Pilot killed in helicopter crash into Carnegie Lake in South Brunswick identified

ByEyewitness News WABC logo
Friday, September 1, 2023
Pilot killed in NJ helicopter crash identified
The pilot killed in the helicopter crash in South Brunswick on Thursday has been identified as Josef Yitzhak, age 44, of Israel. Anthony Carlo has the latest.

SOUTH BRUNSWICK, New Jersey (WABC) -- The pilot killed in the helicopter crash in South Brunswick on Thursday has been identified as Josef Yitzhak, age 44, of Israel.

The one-seated, single-engine Robinson R22 helicopter crashed into a canal near Carnegie Lake around 3:45 p.m. near Old Lincoln Highway.

South Brunswick Police said the helicopter took off from Princeton Airport, which is located about three miles away from the crash site, and went down just four minutes later.

A captain from Kingston Firehouse saw the chopper flying erratically and notified dispatchers. Other witnesses, including Beverly Tereshko, also saw the chopper sputter and veer before it dropped beneath the tree line.

Tereshko was only about 75 yards away when she saw the helicopter spinning out of control. She was taking pictures of birds when she was instead compelled to photograph the trouble in the sky.

"It's not something you want to see in your lifetime," she said. "My heart goes out to that family. Pray for them."

First responders made it to the scene within five minutes despite some difficulty due to the heavily wooded location.

When they arrived, they found the helicopter upside down in the water. The FAA says the aircraft was completely crushed.

A responding officer and firefighter entered the water, about 3 feet high, and saw the shoulder of the pilot in the helicopter. The two men lifted the helicopter, pulled the pilot from underneath, and dragged him to the shoreline.

Officials say he suffered massive injuries and life-saving measures could not be performed.

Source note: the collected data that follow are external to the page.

Surrogate-model predictions

| formula | symmetry | case | method | remark | result |
|---|---|---|---|---|---|
| 4H-silicon carbide | P63mc, No. 186 | Sc–vacancy pair moving on the Si sublattice, triply negative | ML-r2SCAN | - | migration barrier 3.79 eV |
| monoclinic zirconia | - | vacancy on the Zr sublattice neighboring O-site Si (V_Zr–Si_O) | ML-estimated HSE06 | shallow levels aren't counted | (2+/4+) level's depth below the conduction band minimum 2.99 eV |
| tetragonal rutile tin dioxide | - | C in an interstitial position neighboring Sn-site Cu (C_i–Cu_Sn) | surrogate HSE06 | - | pair binding energy (positive if bound) for (Cu_Sn-C_i)^- from Cu_Sn^3- + C_i^2+ 4.5 eV |
| HfO2 | Pca21 | P on O's site next to interstitial O | ML-estimated HSE06 | - | pair binding energy (positive if bound) for (P_O-O_i)^+ from P_O^3+ + O_i^2- 3.27 eV |
| β-Ga2O3 | C2/m | interstitial C next to interstitial O | surrogate HSE06 | - | pair binding energy (positive if bound) for (C_i-O_i)^0 from C_i^0 + O_i^0 2.39 eV |
| beta-silicon nitride | P63/m, No. 176 | O in an interstitial position neighboring Si-site Na (O_i–Na_Si) | ML-HSE06 | - | pair binding energy (positive if bound) for Fermi level at the conduction band minimum -1.67 eV |
| cubic indium oxide | - | H in an interstitial position neighboring O-site Te (H_i–Te_O) | ML-predicted HSE06 | - | pair binding energy (positive if bound) for (Te_O-H_i)^7+ from Te_O^6+ + H_i^+ -1.57 eV |
| corundum (alumina) | - | vacancy on the O sublattice neighboring Al-site Na (V_O–Na_Al) | ML-HSE06 | shallow levels aren't counted | (0/+) level's depth below the conduction band minimum 7.37 eV |
| tetragonal germanium dioxide | - | O-site Cl neighboring Ge-site Ag (Cl_O–Ag_Ge) | estimated HSE06 | shallow levels aren't counted | (2-/-) level relative to the valence band maximum 1.7 eV |
| C54 titanium disilicide | Fddd, No. 70 | F_i diffusion | ML-predicted r2SCAN | - | migration barrier 0.81 eV |
| h-BN | P63/mmc | Cu on B's site next to interstitial C | ML-estimated HSE06 | shallow levels aren't counted | (-/0) level's depth below the conduction band minimum 2.87 eV |
| zinc-blende gallium arsenide | F-43m, No. 216 | Ga-site Mg neighboring Ga-site Mg (Mg_Ga–Mg_Ga) | surrogate HSE06 | shallow levels aren't counted | (2-/-) level relative to the valence band maximum 0.27 eV |
| anatase (titanium dioxide) | - | Ti-site Y neighboring O-site C (Y_Ti–C_O) | ML-HSE06 | shallow levels aren't counted | (+/3+) level relative to the valence band maximum 3.17 eV |
| 2H-MoS2 | P63/mmc | Cl on S's site next to F on S's site | surrogate HSE06 | - | pair binding energy (positive if bound) for Fermi level at the conduction band minimum 0.47 eV |
| wurtzite aluminum nitride | - | Ni in an interstitial position neighboring N-site Se (Ni_i–Se_N) | ML-predicted HSE06 | - | pair binding energy (positive if bound) for Fermi level at the valence band maximum -1.04 eV |
| alpha-germanium | - | Te on a lattice site neighboring In on a lattice site (Te_Ge–In_Ge) | ML-predicted HSE06 | - | pair binding energy (positive if bound) for neutral defects 1.63 eV |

Authorities worked with the Israeli Consulate and Israeli police overnight to notify his family. South Brunswick Chief Raymond Hayducka extended his deepest sympathy to the pilot's family.

Some three dozen emergency personnel responded.

Fortunately, no one on the ground was injured and none of the surrounding trees were damaged in the crash.

A fire department drone is now being used to aid in the NTSB investigation.

NTSB officials revealed on Friday that the helicopter went out of control first and then suffered a "catastrophic failure," not the other way around.

Investigators say they will spend up to four days gathering evidence where the chopper remains in about five feet of water.

"It's going to be collecting all of the non-volatile memory, not just electronic memory, but also the memory of individuals and witnesses," said Aaron McCarter of the NTSB.

Tereshko's photos are a key piece of visual evidence.